Experts say the revision is expected to address liquidity issues by encouraging more substantial bulk deposits. By increasing the threshold, the RBI aims to make it more attractive for large depositors to park their funds in banks, thus boosting overall deposit growth.

However, the effectiveness of this measure hinges on several factors:

Deposit growth is more closely linked to income levels rather than interest rate adjustments. Over the past decade, real income growth, when adjusted for inflation and taxes, has been minimal. Without significant real income growth, the impact of the revised threshold may be limited.

Savings trends

Households’ savings behaviour has shifted towards alternative investment avenues. Bank deposits as a share of GDP have declined from 7.8% in FY21 to 5.8% in FY23, with a slight recovery to 7.9% in FY24. During this period, outstanding deposits grew at a compound annual growth rate (CAGR) of 7.4%, compared to 19% for mutual funds. This trend suggests that households are increasingly favouring higher-return investments over traditional bank deposits.
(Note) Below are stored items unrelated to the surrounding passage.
DFT results

Task: estimate the LAK on r²SCAN geometries result for an In atom (bonded to 6 O; 2.81 Å from the defect) at interstitial H (charge -1; as H on metal; nearest metals Ga at 1.6 Å, In at 2.5 Å, In at 2.8 Å, In at 3.1 Å and Ga at 3.2 Å) in InGaZnO4 with an amorphous structure (remark: such values missed their lab check, which had only other elements; a learned potential made the glass; usually not the lowest form at this charge).
Answer: ¹¹⁵In nuclear quadrupole coupling constant (C_Q) 169 MHz

Task: estimate the r2SCAN result for an In atom (bonded to 5 O at 2.03 to 2.23 Å) in amorphous In-Ga-Zn oxide (In:Ga:Zn = 2:1:2) (defect-free, quenched sample 4) (remark: such values missed their lab check, which had only other elements; a learned potential made the glass).
Answer: ¹¹⁵In nuclear quadrupole coupling constant (C_Q) -159 MHz and ηQ 0.37

Task: estimate the LAK on r²SCAN geometries result for an In atom (bonded to 5 O; 3.99 Å from the defect) at an O vacancy (charge 0; the missing O was bonded to 3 In; nearest metals In at 1.7 Å, In at 2.0 Å, In at 2.6 Å, Zn at 3.3 Å and In at 3.6 Å) in amorphous InGaZnO_x (In/Ga/Zn molar ratio 3/1/1) (remark: such values missed their lab check, which had only other elements; a learned potential made the glass).
Answer: ¹¹⁵In nuclear quadrupole coupling constant (C_Q) 212 MHz

Q: What does LAK on r²SCAN geometries give for an In atom (bonded to 5 O; 3.90 Å from the defect) at an O vacancy holding one H (charge +1; as H on metal; the missing O was bonded to 1 In and 3 Ga; nearest metals Ga at 1.8 Å, In at 2.0 Å, Ga at 2.5 Å, Ga at 2.7 Å and Ga at 3.0 Å) in amorphous InGaO_x (In/Ga = 1/1) (remark: such values missed their lab check, which had only other elements; a learned potential made the glass)?
A: The ¹¹⁵In nuclear quadrupole coupling constant (C_Q) is 176 MHz.

Q: What does HSE06 on r²SCAN geometries give for an In atom (with a share of the trapped electrons; neighbours O at 2.05, 2.18 and 2.22 Å; nearest metal In at 2.95 Å; 3.88 Å from the defect) at interstitial H (charge -1; as a hydroxyl; nearest metals In at 2.6 Å, In at 2.6 Å, Zn at 2.7 Å, In at 2.7 Å and In at 2.9 Å) in amorphous InZnO_x (In/Zn = 1/1) (remark: such values missed their lab check, which had only other elements; a learned potential made the glass; it may ionize in a larger cell; metals trap two of the electrons, and in HSE06 such forms are almost never as stable as charge +1)?
A: The ¹¹⁵In nuclear quadrupole coupling constant (C_Q) is 258 MHz and the ηQ is 0.60.

Task: estimate the r2SCAN result for an In atom (with a share of the trapped electrons; neighbours O at 2.14, 2.18, 2.22, 2.23 and 2.40 Å; nearest metal Ga at 3.06 Å; 1.94 Å from the defect) at an O vacancy (charge 0; the missing O was bonded to 2 In, 1 Ga and 1 Zn; nearest metals Ga at 1.5 Å, In at 1.9 Å, Zn at 2.0 Å, In at 2.6 Å and Ga at 3.0 Å) in amorphous In-Ga-Zn oxide (In:Ga:Zn = 3:1:2) (remark: such values missed their lab check, which had only other elements; a learned potential made the glass).
Answer: ¹¹⁵In nuclear quadrupole coupling constant (C_Q) 148 MHz and ηQ 0.29

Task: estimate the r2SCAN result for an In atom (bonded to 6 O; 3.93 Å from the defect) at interstitial H (charge +1; as a hydroxyl; nearest metals Ga at 2.4 Å, In at 2.7 Å, In at 2.7 Å, Ga at 2.9 Å and Ga at 3.1 Å) in amorphous InGaZnO_x (In/Ga/Zn molar ratio 4/1/1) (remark: such values missed their lab check, which had only other elements; a learned potential made the glass; the sign means little, as η is near 1).
Answer: ¹¹⁵In nuclear quadrupole coupling constant (C_Q) 146 MHz and ηQ 0.93

Q: What does HSE06 on r²SCAN geometries give for an In atom (neighbours O at 2.04, 2.11, 2.13, 2.16, 2.17 and 2.54 Å; nearest metal Zn at 3.16 Å; 3.64 Å from the defect) at an O vacancy (charge +2; the missing O was bonded to 1 In and 2 Ga; nearest metals Ga at 2.3 Å, In at 2.5 Å, Ga at 2.6 Å, In at 3.1 Å and In at 3.6 Å) in amorphous In-Ga-Zn oxide (In:Ga:Zn = 2:1:1) (remark: such values missed their lab check, which had only other elements; a learned potential made the glass)?
A: The ¹¹⁵In nuclear quadrupole coupling constant (C_Q) is 261 MHz and the ηQ is 0.63.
Ce2O3, (0001) film, about 12 Å thick, with S for the outermost O by PBEsol => net magnetic moment 0.37 μB/atom
trigonal N₂SiW (No. 156), (112̄0) slab, 8.7 Å film by PBE => density of states within about 0.2 eV of the Fermi level 0.106 states/eV per atom
triclinic HfO₈Si₂Sn (No. 1) by r2SCAN+rVV10 (remark: doubtful: it includes the strain energy of another functional's geometry) => formation energy -2.75 eV/atom
monoclinic MoSe₄Sn (No. 11) by PBE+D3(BJ) => density of states within about 0.4 eV of the Fermi level 0.354 states/eV per atom
hexagonal B₄NP₃ (No. 186) by PBE+D3(BJ) => calculated band gap 0.76 eV
trigonal HfN₂Ti (No. 156), hafnium-site zirconium (Zr_Hf) (site 2 of 3), 1 in 12 by PET-OMAD-S (machine-learned potential) => substitution energy -0.04 eV
cubic Na₈S₃Se (No. 221) by PBEsol => volume 23.5 Å³/atom
1T-titanium diselenide by PBE+D3(BJ) => formation energy -1.12 eV/atom
trigonal S₃TaTeW (No. 156), sulfur-site chlorine (Cl_S) (site 3 of 3), 8.33% Cl by optB86b-vdW => density of states within about 0.4 eV of the Fermi level 0.310 states/eV per atom
rhombohedral Sb₂SiZn (No. 160), zinc-site gallium (Ga_Zn), 1 in 7 by PBE+D3(BJ) => substitution energy -0.15 eV
monoclinic Pb₃Se₂SnTe₂ (No. 12) by vdW-DF-C09 => calculated band gap 0.28 eV
monoclinic MnSSe (No. 10), 2D form, 1 layer by LDA => calculated band gap 0.00 eV
rocksalt manganese(II) oxide (No. 225), (110) slab, 7.9 Å film by PBE (remark: not the ground state) => work function 3.38 eV
monoclinic AsBeGeP (No. 6), neutral germanium self-interstitial (Geᵢ), 32-atom cell, from the pure elements by rSCAN (remark: doubtful: it includes the strain energy of another functional's geometry) => formation energy 3.39 eV
orthorhombic HfPtS₂Se₂ (No. 44), (110) slab, 10.6 Å film by RPBE (remark: doubtful: it includes the strain energy of another functional's geometry) => surface energy 0.37 J/m2
monoclinic Al₆NbTa (No. 12), (010) slab, 9.6 Å film by PBE => work function 4.07 eV
rhombohedral Al₉Ba₃Sr₂ (No. 160) by PBE+D3 (remark: doubtful: it includes the strain energy of another functional's geometry) => formation energy -0.26 eV/atom
monoclinic As₂Ga₆In₆P₉Sb (No. 6) by PBE+D3(BJ) (remark: doubtful: it includes the strain energy of another functional's geometry) => energy of mixing from In2Ga2P3As and In2Ga2P3Sb in the Pmm2 structure 2.230 meV/atom
γ-titanium aluminide (No. 123), (110) slab, 16.0 Å film by WC (remark: doubtful: it includes the strain energy of another functional's geometry) => surface energy 1.80 J/m2
TiNiSi2 (P4/mmm), neutral Si vacancy (site 2 of 2), 32-atom cell, from the pure elements by LDA (remark: doubtful: it includes the strain energy of another functional's geometry) => formation energy -0.85 eV
rhombohedral AlInSb₂ (No. 160) by PBEsol => volume 31.9 Å³/atom
tetragonal Al₃CuRu (No. 107), aluminum-site tin (Sn_Al) (next to 2 Al, 4 Cu and 4 Ru), 1 in 15 by optB88-vdW (remark: doubtful) => density of states within about 0.4 eV of the Fermi level 0.353 states/eV per atom
hexagonal C₃NNb₄ (No. 187), niobium-site tungsten (W_Nb) (next to 6 C), 25% W by r2SCAN => lattice constant a 5.985 Å, lattice constant c 2.858 Å, mean distance from the doped site to its 6 nearest neighbours 2.211 Å, change in volume per atom -2.647 %
trigonal mercuric oxide (No. 154), under -0.75% of biaxial strain in the (0001) plane by PBE+D3(BJ) => lattice constant a 3.622 Å, lattice constant c 8.863 Å; vs lab value: unstrained HgO (trigonal, P3121): a = 3.577, c = 8.681 Å
wurtzite BP (P63mc), (10-10) surface, 11.0 Å film by WC => electron affinity 4.27 eV
HfPtS4 (P2/m) by PET-MAD-S 1.6+D3(BJ) (machine-learned potential) => volume 20.5 Å³/atom
CsICl2 (R-3m) by PBE+D3(BJ) => calculated smallest direct gap 2.394 eV
Ba4CdSnAs4 (Cm) by PBE0 (remark: doubtful: the step to a band edge, which was taken from another method's bands, may not hold here) => calculated band gap 0.95 eV
indium bismuthide, (100)-oriented film, about 12 Å thick by PBE (remark: doubtful) => density of states within about 0.2 eV of the Fermi level 0.567 states/eV per atom
rhombohedral SSb₂Te₂ (No. 160), 2D form, 2 layers by HSE06@PBE (remark: doubtful) => electron affinity 5.16 eV
monoclinic HfO2 (P21/c), Cu substituting for Hf, 12.5% Cu by PBEsol => net spin moment of the cell 1 μB, largest spin moment on one atom 0.384 μB
B1 aluminum nitride, (110) slab, 4.3 Å film by PBEsol => work function 4.43 eV; vs lab value: AlN (P63mc): work function = 4.7 eV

Simulation summary

Compound	Symmetry	Case	Theory	Remark	Result
diamond cubic Si	Fd-3m	Be on Si's site, in its lowest form at each charge	DFT-HSE06	-	relaxation volume of the defect with charge -2, electron chemical potential at the VBM -7.5 Å^3; Ω<sub>rel</sub> for q = -2 with E<sub>F</sub> at the conduction-band minimum -1.8 Å^3; linear strain dependence of the formation energy under in-plane biaxial tension on (001), defect charge -2, Fermi level pinned at the valence band edge 58 meV/%; linear coefficient of E<sub>f</sub>(ε) for uniaxial stress in the [110] direction, ε > 0 in tension, charge state -2, ε<sub>F</sub> at the VBM 27 meV/%
diamond-cubic Ge	Fd-3m	interstitial Cu, in its lowest form at each charge	DD-r2SCAN	-	relaxation volume of the defect with charge +1, electron chemical potential at the VBM 9.2 Å^3; Ω<sub>rel</sub> for q = +1 with E<sub>F</sub> at the conduction-band minimum 17.0 Å^3; linear strain dependence of the formation energy under in-plane biaxial tension on (001), defect charge +1, Fermi level pinned at the valence band edge -55 meV/%; linear coefficient of E<sub>f</sub>(ε) for uniaxial stress in the [110] direction, ε > 0 in tension, charge state +1, ε<sub>F</sub> at the VBM -27 meV/%
InGaZnO4	P2/m	N on O's site next to N on O's site, with its cations ordered, in its lowest form at each charge	DD-r2SCAN	the pair may not be bound; not checked against measurements	relaxation volume of the defect with charge -2, electron chemical potential at the VBM 2.5 Å^3; Ω<sub>rel</sub> for q = -2 with E<sub>F</sub> at the conduction-band minimum -4.9 Å^3; linear strain dependence of the formation energy under in-plane biaxial tension on (001), defect charge -2, Fermi level pinned at the valence band edge -155 meV/%; linear coefficient of E<sub>f</sub>(ε) for uniaxial stress in the [100] direction, ε > 0 in tension, charge state -2, ε<sub>F</sub> at the VBM -42 meV/%
sinoite (Si<sub>2</sub>N<sub>2</sub>O)	-	point defect Co<sub>Si</sub>, global-minimum configuration found for each charge state	DFT-r2SCAN	not checked against measurements	relaxation volume of the defect with charge -1, electron chemical potential at the VBM 10.5 Å^3; Ω<sub>rel</sub> for q = -1 with E<sub>F</sub> at the conduction-band minimum -0.2 Å^3
4H-SiC	-	O<sub>i</sub>–O<sub>C</sub> complex, global-minimum configuration found for each charge state	DFT-r2SCAN	not checked against measurements	relaxation volume in charge state 0 10.0 Å^3; biaxial strain coefficient of the formation energy, (001) plane, tensile strain positive, charge state q = 0 -259 meV/%; strain derivative of the defect formation energy for uniaxial stress along [100] (tensile strain positive), charge state 0, minimum over defect orientations -148 meV/%; highest slope of formation energy vs. tensile strain among defect orientations, uniaxial stress along [100], charge 0 -14 meV/%
L12 Al3Sc	Pm-3m	Zn on Sc's site	RPBE	not checked against measurements	defect relaxation volume 0.2 Å^3; formation energy sensitivity to equibiaxial tensile strain in the (001) plane, ∂E<sub>form</sub>/∂ε -2 meV/%; slope of defect formation energy vs. axial tensile strain, uniaxial stress in the [100] direction -1 meV/%
C	Fd-3m	V<sub>C</sub>–As<sub>C</sub> complex, global-minimum configuration found for each charge state	DFT-HSE06	-	relaxation volume in charge state 0 5.0 Å^3; minimum dE_f/dε over defect orientations for biaxial tensile strain in the (001) plane, charge state 0 -298 meV/%; maximum dE_f/dε over defect orientations for biaxial tensile strain in the (001) plane, charge state 0 -238 meV/%; strain derivative of the defect formation energy for uniaxial stress along [110] (tensile strain positive), charge state 0, minimum over defect orientations -320 meV/%; highest slope of formation energy vs. tensile strain among defect orientations, uniaxial stress along [110], charge 0 39 meV/%
monoclinic ZrO<sub>2</sub>	P2<sub>1</sub>/c	N<sub>O</sub>–F<sub>O</sub> complex, global-minimum configuration found for each charge state	DFT-r2SCAN	not checked against measurements	relaxation volume in charge state 0 2.4 Å^3; biaxial strain coefficient of the formation energy, (001) plane, tensile strain positive, charge state q = 0 -35 meV/%; strain coefficient of the formation energy for uniaxial stress along [100], tension positive, charge state q = 0 -26 meV/%
ZnO	-	point defect Ge<sub>Zn</sub>, global-minimum configuration found for each charge state	DD-r2SCAN	not checked against measurements	relaxation volume of the defect with charge +2, electron chemical potential at the VBM 5.3 Å^3; Ω<sub>rel</sub> for q = +2 with E<sub>F</sub> at the conduction-band minimum 10.3 Å^3; linear strain dependence of the formation energy under in-plane biaxial tension on (001), defect charge +2, Fermi level pinned at the valence band edge -82 meV/%; linear coefficient of E<sub>f</sub>(ε) for uniaxial stress in the [100] direction, ε > 0 in tension, charge state +2, ε<sub>F</sub> at the VBM -23 meV/%
PtSi	Pnma	point defect Cl<sub>Si</sub>	DFT-PBEsol	the crystal distorts easily, so it may depend on the cell	ΔV<sub>rel</sub>, 192-site supercell 9.3 Å^3; separation between the defect atom and its nearest Pt neighbour 2.51 Å; displacement of the Cl defect atom from its site center 0.51 Å; Bader charge on the Cl point-defect atom -0.41 e
MgO	-	point defect Y<sub>Mg</sub>, global-minimum configuration found for each charge state	DFT-r2SCAN	not checked against measurements	relaxation volume of the defect with charge +1, electron chemical potential at the VBM 13.0 Å^3; Ω<sub>rel</sub> for q = +1 with E<sub>F</sub> at the conduction-band minimum 22.8 Å^3; linear strain dependence of the formation energy under in-plane biaxial tension on (001), defect charge +1, Fermi level pinned at the valence band edge -187 meV/%; linear coefficient of E<sub>f</sub>(ε) for uniaxial stress in the [110] direction, ε > 0 in tension, charge state +1, ε<sub>F</sub> at the VBM -89 meV/%
Mo	Im-3m	point defect Ar<sub>i</sub>, lowest-energy site, Ar coordinated by 4 Mo	DFT-r2SCAN	rough, from a coarse k-mesh	defect relaxation volume 21.9 Å^3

As banks offer higher preferential rates to attract bulk deposits, the cost of funds for borrowers could increase. This might lead to systemic risks due to over-leveraged households, particularly as retail borrowing surges. Additionally, higher lending rates could deter private capital expenditure (capex), which is showing signs of recovery after a prolonged slump.

Long-term solutions

While the revised bulk deposit threshold is a step in the right direction, it may not be a panacea for the broader issues facing the banking sector. To ensure sustainable deposit growth and liquidity management, additional measures could be considered:

Reducing the lock-in period for section 80C benefits on bank fixed deposits (FDs) from five to three years and exempting retirees and pensioners from tax on deposit interest could make bank deposits more appealing.

Encouraging corporates to explore alternative funding avenues through a vibrant corporate bond market could reduce dependence on bank funding. This would require urgent measures to fast-track debt resolutions and close loopholes in the insolvency and bankruptcy laws, ensuring even lower-rated corporate bonds have a market.

Targeted income support schemes, while offering long-term benefits, could help boost real income levels and, consequently, deposit growth.